The Race to Disclose. The Race to Fame and Glory?

Finding a new vulnerability in widely deployed product is exciting. Very exciting. And a natural first instinct is to want to share that information and get credit for it. So, why not just cobble together some sketchy details and post it to Full-Disclosure, milw0rm or your web log? What could possibly go wrong?

Well, a couple of things actually.

First, someone else may have already discovered the issue and posted about it. A best practice is to search the archives for bugs reported against the product and see if any cover what you've found. Do a Google search with some relevant keywords. Avoid reporting about a older version when the most current resolves the issue.
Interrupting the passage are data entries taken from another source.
DFT results

1. SiC (F-43m), C vacancy at the Si core of the Lomer edge dislocation, Burgers vector 1/2⟨110⟩, line along ⟨110⟩, glide plane (001), core structure: 5/7 ring, one defect per 12.3 Å of line: HSE06 on r²SCAN geometries (remark: the same calculation in r2SCAN missed its lab check in Si; the crystal between the cell's cores is strongly sheared) binding energy to the dislocation (positive if they attract, Fermi level 0.34 eV above the valence band) 1.54 eV, binding energy to the dislocation (positive if they attract, Fermi level 2.18 eV above the valence band) 2.27 eV
2. Mo (Im-3m), interstitial C at the 1/2⟨111⟩ edge dislocation, Burgers vector 1/2⟨111⟩, line along ⟨112⟩, glide plane (110), one defect per 7.7 Å of line: r²SCAN on PBEsol geometries (remark: this method missed its lab check in other metals) binding energy to the dislocation (positive if they attract) 1.69 eV
3. Ge (Fd-3m), Ga on Ge's site at the perfect screw dislocation, Burgers vector 1/2⟨110⟩, line along ⟨110⟩, core structure: glide set, reconstructed with a double period, one defect per 16.1 Å of line: dielectric-dependent r²SCAN hybrid on r²SCAN geometries (remark: the same calculation in r2SCAN missed its lab check in Si; an electronic state is unsure) binding energy to the dislocation (positive if they attract, charge -1) 0.15 eV
4. Ru (P63/mmc), Y_Ru at an edge ⟨a⟩ dislocation with a prismatic glide plane, slip vector 1/3⟨11-20⟩, slip plane (1-100), dislocation line parallel to [0001], linear defect density 1 per 8.5 Å: r²SCAN on PBEsol geometries (remark: this method missed its lab check in other metals) binding energy to the dislocation (positive if they attract) 3.63 eV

First-principles data

## LiH2PO4 (space group Pna21, #33), holes
r2SCAN with spin–orbit coupling results
remark: The holes are so heavy that they may hop rather than move in bands, which the calculation assumes
absolute Seebeck coefficient S(T = 600 K) at doping level N = 1e+18 cm⁻³: 822 uV/K
absolute Seebeck coefficient S(T = 600 K) at doping level N = 1e+19 cm⁻³: 623 uV/K
absolute Seebeck coefficient S(T = 600 K) at doping level N = 1e+20 cm⁻³: 425 uV/K
absolute Seebeck coefficient S(T = 600 K) at doping level N = 1e+21 cm⁻³: 224 uV/K

## Cs2PdF6 (space group Fm-3m), electrons
r2SCAN with spin–orbit coupling results
remark: The electrons are so heavy that they may hop rather than move in bands, which the calculation assumes
absolute Seebeck coefficient S(T = 600 K) at doping level N = 1e+18 cm⁻³: -798 uV/K
absolute Seebeck coefficient S(T = 600 K) at doping level N = 1e+19 cm⁻³: -599 uV/K
absolute Seebeck coefficient S(T = 600 K) at doping level N = 1e+20 cm⁻³: -401 uV/K
absolute Seebeck coefficient S(T = 600 K) at doping level N = 1e+21 cm⁻³: -202 uV/K

## RhNa3Cl6 (space group P-31c, #163), holes
r2SCAN with spin–orbit coupling results
remark: The holes are so heavy that they may hop rather than move in bands, which the calculation assumes
absolute Seebeck coefficient S(T = 600 K) at doping level N = 1e+18 cm⁻³: 803 uV/K
absolute Seebeck coefficient S(T = 600 K) at doping level N = 1e+19 cm⁻³: 605 uV/K
absolute Seebeck coefficient S(T = 600 K) at doping level N = 1e+20 cm⁻³: 406 uV/K
absolute Seebeck coefficient S(T = 600 K) at doping level N = 1e+21 cm⁻³: 204 uV/K

## BiLu3O3 (space group C2/m, #12), electrons as charge carriers
HSE06 with spin–orbit coupling results
absolute Seebeck coefficient S(T = 600 K) at doping level N = 1e+18 cm⁻³: 400 uV/K
absolute Seebeck coefficient S(T = 600 K) at doping level N = 1e+19 cm⁻³: -102 uV/K
absolute Seebeck coefficient S(T = 600 K) at doping level N = 1e+20 cm⁻³: -333 uV/K
absolute Seebeck coefficient S(T = 600 K) at doping level N = 1e+21 cm⁻³: -138 uV/K

## GaScO3 (space group C2/c, #15), holes
HSE06 with spin–orbit coupling results
absolute Seebeck coefficient S(T = 600 K) at doping level N = 1e+18 cm⁻³: 723 uV/K
absolute Seebeck coefficient S(T = 600 K) at doping level N = 1e+19 cm⁻³: 525 uV/K
absolute Seebeck coefficient S(T = 600 K) at doping level N = 1e+20 cm⁻³: 328 uV/K
absolute Seebeck coefficient S(T = 600 K) at doping level N = 1e+21 cm⁻³: 138 uV/K

## half-Heusler PtHoSb, holes
r2SCAN with spin–orbit coupling results
remark: The undoped crystal's own electrons and holes change the coefficient by 10 μV/K or more up to 10¹⁹ per cm³ at 600 K and up to 10¹⁹ at 900 K, and the second set's often at heavier doping and lower temperature too. Those values hang on the gap, and on giving electrons and holes the same relaxation time. In the DFT code and without spin-orbit coupling, HSE06 gives these bands a gap of 0.74 eV
absolute Seebeck coefficient S(T = 600 K) at doping level N = 1e+18 cm⁻³: 99 uV/K
absolute Seebeck coefficient S(T = 600 K) at doping level N = 1e+19 cm⁻³: 246 uV/K
absolute Seebeck coefficient S(T = 600 K) at doping level N = 1e+20 cm⁻³: 108 uV/K

## ZnBeSi2As4 (space group I-4, #82), holes
HSE06 with spin–orbit coupling results
absolute Seebeck coefficient S(T = 600 K) at doping level N = 1e+18 cm⁻³: 572 uV/K
absolute Seebeck coefficient S(T = 600 K) at doping level N = 1e+19 cm⁻³: 376 uV/K
absolute Seebeck coefficient S(T = 600 K) at doping level N = 1e+20 cm⁻³: 198 uV/K
absolute Seebeck coefficient S(T = 600 K) at doping level N = 1e+21 cm⁻³: 80 uV/K

## AuBaP (space group P63/mmc, #194), holes
r2SCAN with spin–orbit coupling results
remark: The undoped crystal's own electrons and holes change the coefficient by 10 μV/K or more up to 10²⁰ per cm³ at 300 K, up to 10²⁰ at 600 K and up to 10²⁰ at 900 K, and the second set's often at heavier doping and lower temperature too. Those values, of which some even have their sign reversed, hang on the overlap, and on giving electrons and holes the same relaxation time. r2SCAN can close a real gap
absolute Seebeck coefficient S(T = 600 K) at doping level N = 1e+18 cm⁻³: -35 uV/K
absolute Seebeck coefficient S(T = 600 K) at doping level N = 1e+19 cm⁻³: -33 uV/K
absolute Seebeck coefficient S(T = 600 K) at doping level N = 1e+20 cm⁻³: -14 uV/K
absolute Seebeck coefficient S(T = 600 K) at doping level N = 1e+21 cm⁻³: 49 uV/K

## ThCl4 (space group I41/a, #88), holes
r2SCAN with spin–orbit coupling results
absolute Seebeck coefficient S(T = 600 K) at doping level N = 1e+18 cm⁻³: 608 uV/K
absolute Seebeck coefficient S(T = 600 K) at doping level N = 1e+19 cm⁻³: 411 uV/K
absolute Seebeck coefficient S(T = 600 K) at doping level N = 1e+20 cm⁻³: 225 uV/K
absolute Seebeck coefficient S(T = 600 K) at doping level N = 1e+21 cm⁻³: 102 uV/K

## NH4Al(CO3)(OH)2 (space group Pnma), holes
r2SCAN with spin–orbit coupling results
remark: The holes are so heavy that they may hop rather than move in bands, which the calculation assumes
absolute Seebeck coefficient S(T = 600 K) at doping level N = 1e+18 cm⁻³: 777 uV/K
absolute Seebeck coefficient S(T = 600 K) at doping level N = 1e+19 cm⁻³: 579 uV/K
absolute Seebeck coefficient S(T = 600 K) at doping level N = 1e+20 cm⁻³: 381 uV/K
absolute Seebeck coefficient S(T = 600 K) at doping level N = 1e+21 cm⁻³: 186 uV/K

## NbCu3Te3S (space group R3m, #160), electrons as charge carriers
r2SCAN with spin–orbit coupling results
remark: The undoped crystal's own electrons and holes change the coefficient by 10 μV/K or more up to 10¹⁸ per cm³ at 900 K, and the second set's often at heavier doping and lower temperature too. Those values hang on the gap, and on giving electrons and holes the same relaxation time. r2SCAN usually makes a gap too narrow. HSE06 gives these bands a gap of 1.39 eV
absolute Seebeck coefficient S(T = 600 K) at doping level N = 1e+18 cm⁻³: -689 uV/K
absolute Seebeck coefficient S(T = 600 K) at doping level N = 1e+19 cm⁻³: -491 uV/K
absolute Seebeck coefficient S(T = 600 K) at doping level N = 1e+20 cm⁻³: -295 uV/K
absolute Seebeck coefficient S(T = 600 K) at doping level N = 1e+21 cm⁻³: -114 uV/K

## Sr5BaO6 (space group C2/m, #12), electrons as charge carriers
HSE06 with spin–orbit coupling results
absolute Seebeck coefficient S(T = 600 K) at doping level N = 1e+18 cm⁻³: -606 uV/K
absolute Seebeck coefficient S(T = 600 K) at doping level N = 1e+19 cm⁻³: -408 uV/K
absolute Seebeck coefficient S(T = 600 K) at doping level N = 1e+20 cm⁻³: -217 uV/K
absolute Seebeck coefficient S(T = 600 K) at doping level N = 1e+21 cm⁻³: -67 uV/K

## HgAs2O6 (space group P-31m), electrons
r2SCAN with spin–orbit coupling results
absolute Seebeck coefficient S(T = 600 K) at doping level N = 1e+18 cm⁻³: -394 uV/K
absolute Seebeck coefficient S(T = 600 K) at doping level N = 1e+19 cm⁻³: -205 uV/K
absolute Seebeck coefficient S(T = 600 K) at doping level N = 1e+20 cm⁻³: -66 uV/K

## GaZn3B6PO12 (space group R3m, #160), holes
HSE06 with spin–orbit coupling results
absolute Seebeck coefficient S(T = 600 K) at doping level N = 1e+18 cm⁻³: 816 uV/K
absolute Seebeck coefficient S(T = 600 K) at doping level N = 1e+19 cm⁻³: 618 uV/K
absolute Seebeck coefficient S(T = 600 K) at doping level N = 1e+20 cm⁻³: 419 uV/K
absolute Seebeck coefficient S(T = 600 K) at doping level N = 1e+21 cm⁻³: 217 uV/K

## TiZrBa2N4 (space group P4mm, #99), electrons as charge carriers
r2SCAN with spin–orbit coupling results
remark: The undoped crystal's own electrons and holes change the coefficient by 10 μV/K or more up to 10¹⁸ per cm³ at 900 K, and the second set's often at heavier doping and lower temperature too. Those values hang on the gap, and on giving electrons and holes the same relaxation time. r2SCAN usually makes a gap too narrow. HSE06 gives these bands a gap of 1.86 eV
absolute Seebeck coefficient S(T = 600 K) at doping level N = 1e+18 cm⁻³: -524 uV/K
absolute Seebeck coefficient S(T = 600 K) at doping level N = 1e+19 cm⁻³: -326 uV/K
absolute Seebeck coefficient S(T = 600 K) at doping level N = 1e+20 cm⁻³: -132 uV/K

## PdRuHf2Sb2 (space group I-42d, #122), electrons as charge carriers
HSE06 with spin–orbit coupling results
absolute Seebeck coefficient S(T = 600 K) at doping level N = 1e+18 cm⁻³: -599 uV/K
absolute Seebeck coefficient S(T = 600 K) at doping level N = 1e+19 cm⁻³: -402 uV/K
absolute Seebeck coefficient S(T = 600 K) at doping level N = 1e+20 cm⁻³: -213 uV/K
absolute Seebeck coefficient S(T = 600 K) at doping level N = 1e+21 cm⁻³: -76 uV/K

## NaBN2H6 (space group P21/c), holes
r2SCAN with spin–orbit coupling results
remark: The holes are so heavy that they may hop rather than move in bands, which the calculation assumes
absolute Seebeck coefficient S(T = 600 K) at doping level N = 1e+18 cm⁻³: 810 uV/K
absolute Seebeck coefficient S(T = 600 K) at doping level N = 1e+19 cm⁻³: 612 uV/K
absolute Seebeck coefficient S(T = 600 K) at doping level N = 1e+20 cm⁻³: 413 uV/K
absolute Seebeck coefficient S(T = 600 K) at doping level N = 1e+21 cm⁻³: 210 uV/K

## NaAsS2 (space group P21/c, #14), holes
HSE06 with spin–orbit coupling results
absolute Seebeck coefficient S(T = 600 K) at doping level N = 1e+18 cm⁻³: 683 uV/K
absolute Seebeck coefficient S(T = 600 K) at doping level N = 1e+19 cm⁻³: 485 uV/K
absolute Seebeck coefficient S(T = 600 K) at doping level N = 1e+20 cm⁻³: 295 uV/K
absolute Seebeck coefficient S(T = 600 K) at doping level N = 1e+21 cm⁻³: 136 uV/K

## hexagonal LaO3H3, holes
r2SCAN with spin–orbit coupling results
absolute Seebeck coefficient S(T = 600 K) at doping level N = 1e+18 cm⁻³: 638 uV/K
absolute Seebeck coefficient S(T = 600 K) at doping level N = 1e+19 cm⁻³: 440 uV/K
absolute Seebeck coefficient S(T = 600 K) at doping level N = 1e+20 cm⁻³: 249 uV/K
absolute Seebeck coefficient S(T = 600 K) at doping level N = 1e+21 cm⁻³: 104 uV/K

## barite-type BaSeO4, electrons as charge carriers
r2SCAN with spin–orbit coupling results
absolute Seebeck coefficient S(T = 600 K) at doping level N = 1e+18 cm⁻³: -510 uV/K
absolute Seebeck coefficient S(T = 600 K) at doping level N = 1e+19 cm⁻³: -314 uV/K
absolute Seebeck coefficient S(T = 600 K) at doping level N = 1e+20 cm⁻³: -138 uV/K
absolute Seebeck coefficient S(T = 600 K) at doping level N = 1e+21 cm⁻³: -37 uV/K

## Li2BaMgP2O8 (space group P-3, #147), electrons as charge carriers
HSE06 with spin–orbit coupling results
absolute Seebeck coefficient S(T = 600 K) at doping level N = 1e+18 cm⁻³: -521 uV/K
absolute Seebeck coefficient S(T = 600 K) at doping level N = 1e+19 cm⁻³: -328 uV/K
absolute Seebeck coefficient S(T = 600 K) at doping level N = 1e+20 cm⁻³: -177 uV/K
absolute Seebeck coefficient S(T = 600 K) at doping level N = 1e+21 cm⁻³: -106 uV/K

## Zr2N2S (space group P63/mmc), electrons
r2SCAN with spin–orbit coupling results
remark: The undoped crystal's own electrons and holes change the coefficient by 10 μV/K or more up to 10¹⁸ per cm³ at 900 K, and the second set's often at heavier doping and lower temperature too. Those values hang on the gap, and on giving electrons and holes the same relaxation time. r2SCAN usually makes a gap too narrow. HSE06 gives these bands a gap of 1.43 eV
absolute Seebeck coefficient S(T = 600 K) at doping level N = 1e+18 cm⁻³: -545 uV/K
absolute Seebeck coefficient S(T = 600 K) at doping level N = 1e+19 cm⁻³: -348 uV/K
absolute Seebeck coefficient S(T = 600 K) at doping level N = 1e+20 cm⁻³: -163 uV/K
absolute Seebeck coefficient S(T = 600 K) at doping level N = 1e+21 cm⁻³: -49 uV/K

## In2SeS2 (space group I41md), holes
r2SCAN with spin–orbit coupling results
absolute Seebeck coefficient S(T = 600 K) at doping level N = 1e+18 cm⁻³: 764 uV/K
absolute Seebeck coefficient S(T = 600 K) at doping level N = 1e+19 cm⁻³: 566 uV/K
absolute Seebeck coefficient S(T = 600 K) at doping level N = 1e+20 cm⁻³: 369 uV/K
absolute Seebeck coefficient S(T = 600 K) at doping level N = 1e+21 cm⁻³: 182 uV/K

## SnCu2BaSeS3 (space group P1, #1), holes
HSE06 with spin–orbit coupling results
absolute Seebeck coefficient S(T = 600 K) at doping level N = 1e+18 cm⁻³: 654 uV/K
absolute Seebeck coefficient S(T = 600 K) at doping level N = 1e+19 cm⁻³: 457 uV/K
absolute Seebeck coefficient S(T = 600 K) at doping level N = 1e+20 cm⁻³: 271 uV/K
absolute Seebeck coefficient S(T = 600 K) at doping level N = 1e+21 cm⁻³: 129 uV/K

## HfCuKS3 (space group Cmcm, #63), electrons as charge carriers
HSE06 with spin–orbit coupling results
absolute Seebeck coefficient S(T = 600 K) at doping level N = 1e+18 cm⁻³: -666 uV/K
absolute Seebeck coefficient S(T = 600 K) at doping level N = 1e+19 cm⁻³: -468 uV/K
absolute Seebeck coefficient S(T = 600 K) at doping level N = 1e+20 cm⁻³: -274 uV/K
absolute Seebeck coefficient S(T = 600 K) at doping level N = 1e+21 cm⁻³: -94 uV/K

## ordered Cd0.75Zn0.25S (space group P-43m, #215), electrons as charge carriers
r2SCAN with spin–orbit coupling results
absolute Seebeck coefficient S(T = 600 K) at doping level N = 1e+18 cm⁻³: -357 uV/K
absolute Seebeck coefficient S(T = 600 K) at doping level N = 1e+19 cm⁻³: -173 uV/K
absolute Seebeck coefficient S(T = 600 K) at doping level N = 1e+20 cm⁻³: -55 uV/K

## VAlO4 (space group P63mc, #186), electrons as charge carriers
r2SCAN with spin–orbit coupling results
absolute Seebeck coefficient S(T = 600 K) at doping level N = 1e+18 cm⁻³: -794 uV/K
absolute Seebeck coefficient S(T = 600 K) at doping level N = 1e+19 cm⁻³: -595 uV/K
absolute Seebeck coefficient S(T = 600 K) at doping level N = 1e+20 cm⁻³: -397 uV/K
absolute Seebeck coefficient S(T = 600 K) at doping level N = 1e+21 cm⁻³: -200 uV/K

## Pb2O2HI (space group C2/m, #12), electrons as charge carriers
HSE06 with spin–orbit coupling results
absolute Seebeck coefficient S(T = 600 K) at doping level N = 1e+18 cm⁻³: -575 uV/K
absolute Seebeck coefficient S(T = 600 K) at doping level N = 1e+19 cm⁻³: -378 uV/K
absolute Seebeck coefficient S(T = 600 K) at doping level N = 1e+20 cm⁻³: -199 uV/K
absolute Seebeck coefficient S(T = 600 K) at doping level N = 1e+21 cm⁻³: -76 uV/K

## InBa2O3Br (space group P4/nmm, #129), holes
r2SCAN with spin–orbit coupling results
absolute Seebeck coefficient S(T = 600 K) at doping level N = 1e+18 cm⁻³: 614 uV/K
absolute Seebeck coefficient S(T = 600 K) at doping level N = 1e+19 cm⁻³: 416 uV/K
absolute Seebeck coefficient S(T = 600 K) at doping level N = 1e+20 cm⁻³: 220 uV/K
absolute Seebeck coefficient S(T = 600 K) at doping level N = 1e+21 cm⁻³: 73 uV/K

## MgKCl3 (space group P4/mbm, #127), electrons as charge carriers
HSE06 with spin–orbit coupling results
absolute Seebeck coefficient S(T = 600 K) at doping level N = 1e+18 cm⁻³: -464 uV/K
absolute Seebeck coefficient S(T = 600 K) at doping level N = 1e+19 cm⁻³: -270 uV/K
absolute Seebeck coefficient S(T = 600 K) at doping level N = 1e+20 cm⁻³: -104 uV/K

## ZnCaSrP2 (space group Cmc21, #36), holes
r2SCAN with spin–orbit coupling results
remark: The undoped crystal's own electrons and holes change the coefficient by 10 μV/K or more up to 10¹⁸ per cm³ at 600 K and up to 10¹⁹ at 900 K, and the second set's often at heavier doping and lower temperature too. Those values hang on the gap, and on giving electrons and holes the same relaxation time. r2SCAN usually makes a gap too narrow. HSE06 gives these bands a gap of 0.99 eV
absolute Seebeck coefficient S(T = 600 K) at doping level N = 1e+18 cm⁻³: 493 uV/K
absolute Seebeck coefficient S(T = 600 K) at doping level N = 1e+19 cm⁻³: 330 uV/K
absolute Seebeck coefficient S(T = 600 K) at doping level N = 1e+20 cm⁻³: 155 uV/K
absolute Seebeck coefficient S(T = 600 K) at doping level N = 1e+21 cm⁻³: 55 uV/K

## Ba(OH)2 (space group P21/c), electrons
HSE06 with spin–orbit coupling results
absolute Seebeck coefficient S(T = 600 K) at doping level N = 1e+18 cm⁻³: -473 uV/K
absolute Seebeck coefficient S(T = 600 K) at doping level N = 1e+19 cm⁻³: -278 uV/K
absolute Seebeck coefficient S(T = 600 K) at doping level N = 1e+20 cm⁻³: -110 uV/K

Second, what you found may not be that important. Not every browser quirk, visual glitch or access violation needs to be broadcast to the entire world. Doing so is a waste of everyone's time. Love them or hate them, Microsoft's 10 Immutable Laws of Security are spot on when it comes to this. So, if your vulnerability falls in that gray area, what should you do?

The best possible approach is develop an exploit that does something interesting. Create a demonstration that shows how the problem can actually be abused. I can't understand the amount of the time and energy people expend complaining that a vulnerability is or is not exploitable. Release a demonstration and there won't be anything to argue about.

I only bring this up because the trend of bogus and/or worthless bug reports continues to grow. And those doing it for the fame and the glory just end up appearing like idiotic newbies. Which I would suppose is the exact opposite of what they wanted.